Recent Advances in Engineering Functional Catalysts toward Multicomponent VOC Purification under Reality

Volatile organic compounds (VOCs) have caused serious harm to human health and the ecological environment. As a promising strategy, the catalytic oxidation of VOCs into harmless products such as H₂O and CO₂ has been widely employed. Although many catalysts have been developed for VOC decomposition, the design and synthesis of functional catalysts toward multicomponent VOC purification in industrial exhaust gas under reality remains a great challenge. In the actual vent, the composition of multicomponent VOCs is complex and impurities such as NO_x, SO₂, and H₂O are also present. Traditional catalysts often suffer from poor stability, deactivation by impurities, and inefficient oxidation of complex VOC mixtures in industrial settings. Addressing these challenges requires a deeper understanding of the fundamental mechanisms and advanced catalyst design strategies. Therefore, elucidating the mechanism of multicomponent VOC oxidation and revealing the influential behavior of impurities are urgently required to guide researchers on how to synthesize effective and stable catalysts proactively for multicomponent VOC purification under reality.
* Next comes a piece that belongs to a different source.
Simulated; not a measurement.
{"formula": "MgMnAu4Al2", "space_group": "R-3m", "property": "plasma frequency and Fermi velocity", "method": {"name": "r²SCAN", "program": "The DFT code and BoltzTraP2 26.3.1", "known_error": "In our tests on 28 metals, its plasma frequencies missed the measured ones by 13% in the median and were mostly too high, most of all in the magnets Fe and FeSn, at 1.7 and 2.6 times the measured."}, "notes": ["BoltzTraP2 interpolated the bands from 1456 irreducible k-points. The sums over the Fermi surface are at 300 K, without spin–orbit coupling. The plasma frequency is Drude's, unscreened. All electrons are taken to have one mean free path λ, which isn't calculated. Correlations that make electrons heavier are left out.", "These are the figures of the magnetic order that is given, and can change much with that order.", "The remaining notes are on the crystal's structure and ground state.", "r²SCAN can give a metal moments that are too large, or that the real one lacks, and can choose the wrong order."], "structure": {"cell": {"a": 4.524, "c": 22.165}, "sites": [["Mg", "3a", 0, 0, 0], ["Mn", "3b", 0, 0, 0.5], ["Au", "6c", 0, 0, 0.1253], ["Au", "6c", 0, 0, 0.3757], ["Al", "6c", 0, 0, 0.2489]], "relaxed_in": "r²SCAN", "starting_structure": "a calculated one from the Alexandria database"}, "values": {"plasma_frequency_eV": 5.7, "rms_fermi_velocity_1e5_m_per_s": 8.84, "resistivity_times_mean_free_path_1e-16_ohm_m2": 14.3, "lowest_plasma_frequency_eV": 4.55, "highest_plasma_frequency_eV": 6.2, "resistivity_times_mean_free_path_along_best_axis_1e-16_ohm_m2": 12.4, "resistivity_times_mean_free_path_along_worst_axis_1e-16_ohm_m2": 20.8}, "ground_state": {"method": "r²SCAN", "program": "dft", "energy_above_hull_meV_per_atom": 29, "magnetic_order": "antiferromagnetic"}, "notes_on_the_results": {"notes": ["The plasma frequency is 6.20 eV in the ab plane and 4.55 along c, with a root mean square of 5.70. On their own k-mesh, these sums have 0.26 states per eV and atom at the Fermi level.", "The resistivity times λ is 12.4 × 10⁻¹⁶ Ω m² in the ab plane and 20.8 along c, with a harmonic mean of 14.3."]}, "run_times": {"this_property": ["r²SCAN single point with band energies, 13 runs (16 atoms, 432 k-points, spin-polarised): from 27 s (bands at 42 k-points) to 90 s (bands at 320 k-points) on 16 vCPUs (AMD EPYC), summing to 12 min.", "BoltzTraP2, band interpolation and Boltzmann transport, 5 runs (16 atoms, 20 bands): from 13 s (104 irreducible k-points) to 29 s (1,456 irreducible k-points) on 4 vCPUs (AMD EPYC), summing to 98 s.", "Together these used 3.3 vCPU-hours."]}}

Accordingly, this review systematically summarizes the recent advances in the engineering of highly active and durable catalysts for the oxidation of multicomponent VOCs. The experimental and theoretical studies revealing the mixing effects occurring in the catalytic oxidation process of multicomponent VOCs are also highlighted. Further development of and research on catalysts to be adopted in multipollutant controlling are proposed. This review can help researchers to better understand the catalytic elimination of multicomponent VOCs and provide a great foundation for future design and practical industrial application of VOC oxidation catalysts.